Latest posts by Rob Chrisman (see all)
- May 23: AE & CFO jobs, new products; HMDA training; misc. updates around the biz on policies, procedures, documentation - May 23, 2017
- May 22: LO & AE jobs, lenders expanding; FHA & VA news and lender trends – households moving toward buying - May 22, 2017
- May 20: Letters & notes on the MID, new FinCEN rule for financial institutions, and a cybercrime primer - May 20, 2017
I certainly am hearing some dire numbers from appraisers out there – like their business, which kind of gets the ball rolling for a loan so could be considered a leading indicator, is down upwards of 50%. Let’s hope it’s a temporary blip. What if your appraisal was off by a couple mil? Rocker Stevie “Guitar” Miller may have something to say about values of hard to appraise properties. And no, it’s not even a yurt.
Homeside Financial, one of the fastest growing independent mortgage banks in the country, is actively seeking Sales Managers in its Ohio market. “From the very beginning, we wanted to create a company that was designed around the fast-paced demands of our sales associates,” announced Mark Greaves, SVP of Homeside Financial. “By actively focusing our efforts first around serving the sales process, we have been able to grow from just a few employees to over 400 employees across 20+ locations in our markets nationwide. We consistently are re-evaluating what it takes to provide our originators the cutting-edge tools and support they need to keep and grow their top performer status.” If you are a sales manager looking for more opportunity, or a top producer looking for the next big step after production, reach out to Mark directly. Click here for a closer look at what it’s like to work at one of the only mortgage companies Glassdoor acclaimed as a “Best Place to Work.”

■ YOUR TASK:
List the full titles of all posts that appear under "Latest posts by Rob Chrisman" in the mortgage industry text, leaving off the publication date after each one.

■ RECORDED DATA:
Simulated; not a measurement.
{"formula": "RhCu4Zn", "space_group": "C2/m", "property": "relaxed structure and formation energy", "method": {"name": "r²SCAN", "program": "dft", "known_error": "On alloys and other crystals with few anions or none in our tests, it missed measured formation enthalpies by 0.05 eV per atom and volumes by 1.5% on average. Its competing phases and elements may have used any of our builds. Put on one zero, their energies agreed within 0.13 meV per atom in nine of ten, but about one magnetic run in fifty ended in another state."}, "notes": ["A learned potential took the relaxation's first steps, and DFT finished it. No distortion of lower symmetry was looked for, except any that an order of spins or orbitals brings, so the crystal may be unstable against one.", "The hull is built from a list of measured and predicted phases of these elements, in the same method. Most of those were relaxed by a learned potential and then loosely by DFT, which in a few left the potential's cell as it was.", "In our tests the cohesive energies of 22 transition metals missed by 0.4 eV per atom on average, and a compound carries its elements' errors in proportion.", "The states at the Fermi level are averaged over about 0.1 eV.", "A label such as Cu1 counts that element's sites, in the structure's order.", "The formation energy is relative to fcc Rh, fcc Cu and hcp Zn.", "Our list of phases has no other structure of this formula, so none was compared."], "values": {"formation_energy_eV_per_atom": -0.09, "energy_above_hull_meV_per_atom": 55, "cohesive_energy_eV_per_atom": 3.84, "band_gap_eV": 0.0, "states_at_fermi_level_per_eV_per_atom": 0.36, "unenhanced_sommerfeld_coefficient_mJ_per_K2_per_mol_of_atoms": 0.85, "density_g_per_cm3": 9.6, "volume_Å3_per_atom": 12.18, "magnetic_order": "none", "dimensions_of_bonding": 3, "is_polar": false, "nearest_neighbours_Å": {"Cu–Zn": 2.53, "Cu–Cu": 2.54, "Rh–Zn": 2.55}, "neighbours": {"Rh": "2 Zn at 2.55 Å and 10 Cu (2 at 2.55, 4 at 2.59 and 4 at 2.63 Å) [cuboctahedron]", "Cu1": "3 Zn (1 at 2.53 and 2 at 2.60 Å), 7 Cu at 2.54 to 2.60 Å and 2 Rh at 2.63 Å [cuboctahedron]", "Cu2": "7 Cu at 2.54 to 2.63 Å, 3 Rh (1 at 2.55 and 2 at 2.59 Å) and 2 Zn at 2.61 Å [cuboctahedron]", "Zn": "10 Cu (2 at 2.53, 4 at 2.60 and 4 at 2.61 Å) and 2 Rh at 2.55 Å [cuboctahedron]"}, "shortest_distances_of_other_pairs_Å": {"Rh–Rh": 3.74, "Zn–Zn": 3.74}, "lowest_mixture_of_other_formulas": [{"formula": "Cu", "share_of_atoms": 0.667}, {"formula": "RhZn", "space_group": "Pm-3m", "share_of_atoms": 0.333, "formation_energy_eV_per_atom": -0.436, "structure_is_from": "the Materials Project"}], "energy_above_that_mixture_meV_per_atom": 55}, "structure": {"cell": {"a": 7.994, "b": 3.741, "c": 5.103, "beta": 106.67}, "sites": [["Rh", "2a", 0, 0, 0], ["Cu", "4i", 0.3295, 0, 0.666], ["Cu", "4i", 0.3333, 0, 0.1694], ["Zn", "2c", 0, 0, 0.5]], "relaxed_in": "r²SCAN", "before_relaxation": {"source": "a calculated one from the Alexandria database", "space_group": "C2/m", "cell": {"a": 8.115, "b": 3.809, "c": 5.164, "beta": 107.1}, "sites": [["Rh", "2a", 0, 0, 0], ["Cu", "4i", 0.3298, 0, 0.6663], ["Cu", "4i", 0.3338, 0, 0.169], ["Zn", "2c", 0, 0, 0.5]]}}, "notes_on_the_results": {"notes": ["No lower state came from starting with parallel or opposed spins."]}, "run_times": {"relaxation_and_ground_state": ["The learned potential PET-MAD, first guess at the structure, which DFT may not use (6 atoms): 15 s on 4 vCPUs (AMD EPYC).", "r²SCAN single point, 8 runs (6 atoms): from 9 s (135 k-points, spin-polarised) to 27 s (1,280 k-points) on 4 vCPUs (AMD EPYC), summing to 1.8 min.", "r²SCAN single point, 4 runs (12 atoms, spin-polarised, light settings): from 8 s (240 k-points) to 18 s (288 k-points) on 16 vCPUs (AMD EPYC), summing to 55 s.", "r²SCAN relaxation, 2 runs (6 atoms): 10 s (540 k-points, 5 steps) and 14 s (1,280 k-points, 4 steps) on 16 vCPUs (AMD EPYC).", "r²SCAN single point with band energies (6 atoms, 672 k-points, bands at 871 k-points): 13 s on 16 vCPUs (AMD EPYC).", "Together these used 33 vCPU-minutes."]}}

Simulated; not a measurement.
{"fragment": "TaNCl", "formula": "TaNCl", "face": "ε-TaN(10-11)", "about": "Part of a network of reactions for the thermal atomic layer deposition of TaN on itself. The slab was cut from the crystal at rev-vdW-DF2's lattice (a = 5.210, c = 2.913 Å), and is 9.2 Å thick, with its lowest 58% of atoms held and N outermost. In rev-vdW-DF2 it had the lowest surface energy of 12 endings with the film's own formula, of 4 low-index faces that aren't polar, each in its smallest cell. In rev-vdW-DF2's tests of this slab with Cl, CO and an adatom, a finer k-mesh than the energies' moved an energy of adsorption by up to 0.02 eV (0.7%), a wider cell (where the site was the same) by 0.006 eV (0.3%), and more held layers by 0.03 eV (1.1%), where the percentages are of those energies' mean size. Vibrations are taken on a rigid slab, so by the reduced mass the stretch of a bond to one of its N, other than H's, can be a quarter or more too low. The film is taken to be this form of the crystal, though it may grow in another, or be amorphous.", "method": "Plane-wave PAW DFT. rev-vdW-DF2 made the structures and vibrations, from starts that learned potentials proposed, and r²SCAN+rVV10, optB88-vdW and RPBE are single points on those structures. optB88-vdW is close kin to rev-vdW-DF2, so their agreement shows little, and RPBE has no dispersion, so it binds large fragments too weakly. A star marks what is adsorbed. Each fragment is alone in its cell on a clean face, where a film that grows is crowded and rough. Energies are electronic, with no zero-point energy unless they say so. The slab is Ta48N48, with its lowest 56 atoms held, in a cell of 1.12 nm² by 25 Å, with a dipole correction. Its k-mesh is 2×2 shifted for structures and 3×3 shifted for energies, which are extrapolated from a Gaussian smearing of 0.2 eV. Each energy had a search for lower electronic states. rev-vdW-DF2's also tested for a magnet, and the other methods have spin only where it found one. Free molecules and solids were relaxed in rev-vdW-DF2 too, in cells and meshes of their own, and each method has one cutoff for them and the slab. Atoms count as bonded within 1.22 times the sum of their covalent radii plus 0.1 Å, and hollows of different stacking aren't told apart.", "search": "The learned potential PET-MAD relaxed 112 starts, which were made by docking it at random sites. It then tried 64 changes to the lowest. Another learned potential relaxed 144 more starts. DFT relaxed 4 of the proposed structures.", "known_errors": ["Against 9 binding energies of H, O and small molecules on Ru, Rh and Ir, derived from measurements, the mean absolute error was 0.33 eV (29% of the mean size) in rev-vdW-DF2, 0.49 (43%) in r²SCAN+rVV10, 0.33 (29%) in optB88-vdW and 0.29 (25%) in RPBE. In rev-vdW-DF2, all of them were too strong. RPBE's error is mostly that of NH₃ and two alkanes, which it binds too weakly or not at all. In rev-vdW-DF2, 7 differences between them of over 0.2 eV (0.61 on average) were 25% off, and 100% had the right sign. So rev-vdW-DF2 missed our pass mark (0.2 eV and 25%, with differences under 50% off and 85% right in sign). Trends between faces are barely tested. No measured case had a halogen, a precursor or a large ligand, or was on Mo or a compound.", "In all 26 whole reactions that were checked against tabulated enthalpies (of metal halides, carbonyls and RuO₄), all four methods put the way from the gaseous precursor to the film too far uphill, by a mean 1.6 to 1.9 eV a molecule (47% to 57% of the mean size). Their spread doesn't show this error, and how it's shared among the steps is unknown.", "A random 75 early fragments were searched again, about three times as hard and from another seed. In rev-vdW-DF2 that found a state over 0.1 eV lower (3% of a mean formation energy) in 6 of them, by at most 0.8 eV. The larger ones among them had had about 50 to 65 starts on PET-MAD, where later ones have 112."], "first_starts_that_became_something_else_on_PET-MAD": {"TaN* + Cl*": 1}, "formation_energy_eV": {"reaction": "Ta(solid) + HCl(g) + NH3(g) → TaNCl* + 2 H2(g)", "rev-vdW-DF2": -3.05, "r²SCAN+rVV10": -3.18, "optB88-vdW": -3.25, "RPBE": -2.39, "range": "0.86 eV, 29% of their mean size (0.20 eV without RPBE)", "signs": "agree"}, "in_rev-vdW-DF2": {"bonded": "Ta to 2 N and 4 Ta; N to 2 Ta", "bonds_to_the_slab_Å": {"Ta1–N(s)": [1.97, 2.09], "Ta1–Ta(s)": [2.87, 3.01, 3.01, 3.52], "N3–Ta(s)": [2.11, 2.27]}, "own_bonds_Å": {"Ta1–Cl2": 2.32, "Ta1–N3": 1.89}, "bader_charge_e": 0.04, "bader_charges_e": {"Ta1": 2.04, "Cl2": -0.61, "N3": -1.39}, "work_function_eV": {"clean": 4.28, "with_it": 4.64}, "d_band_centre_of_the_bonded_atoms_when_clean_eV": 0.95, "largest_move_of_a_slab_atom_Å": 0.19, "wavenumbers_cm-1": "46 55 111 161 181 304 375 480 682", "poses_and_their_eV_above_it_on_the_structures_mesh": [["Ta to 2 N and 4 Ta; N to 2 Ta", 0.0], ["Ta to 2 N and 4 Ta; N to 2 Ta", 0.14], ["Ta to 2 N and 4 Ta; Cl to 1 Ta; N to 2 Ta", 0.3], ["Ta to 1 N and 2 Ta; N to 2 Ta", 0.5]], "structure_Å": "Ta1 0.00 0.00 1.06; Cl2 -0.31 0.78 3.22; N3 1.51 -1.11 0.79; Ta(s) -1.64 0.32 -1.27; Ta(s) 0.43 -2.35 -0.77; Ta(s) 0.32 2.93 -0.88; N(s) 0.43 0.89 -0.78; Ta(s) 2.58 0.20 -0.48; N(s) -1.21 -1.27 0.16"}, "run_times": ["a search for a fragment's poses with the learned potential PET-MAD (99 atoms): 503 s on 16 vCPUs (AMD EPYC).", "relaxations with a learned potential, and not DFT (99 atoms): 9 s on one shared H100.", "rev-vdW-DF2 relaxation of a slab, 5 runs (96 to 99 atoms): 72 to 579 s each on 16 vCPUs (AMD EPYC, Intel Xeon).", "rev-vdW-DF2 single point on a slab, with a search for lower electronic states, 3 runs (96 to 99 atoms): 51 to 1,179 s each on 16 vCPUs (Intel Xeon).", "r²SCAN+rVV10 single point on a slab, with a search for lower electronic states, 2 runs (96 to 99 atoms): 313 to 514 s each on 16 vCPUs (AMD EPYC, Intel Xeon).", "optB88-vdW single point on a slab, with a search for lower electronic states, 2 runs (96 to 99 atoms): 78 to 120 s each on 16 vCPUs (AMD EPYC, Intel Xeon).", "RPBE single point on a slab, with a search for lower electronic states, 2 runs (96 to 99 atoms): 85 to 153 s each on 16 vCPUs (AMD EPYC, Intel Xeon).", "rev-vdW-DF2 force constants of an adsorbate by finite differences in the DFT code (99 atoms): 376 s on 16 vCPUs (AMD EPYC)."]}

■ RESULT FOR THIS EXERCISE:
- May 23: AE & CFO jobs, new products; HMDA training; misc. updates around the biz on policies, procedures, documentation
- May 22: LO & AE jobs, lenders expanding; FHA & VA news and lender trends – households moving toward buying
- May 20: Letters & notes on the MID, new FinCEN rule for financial institutions, and a cybercrime primer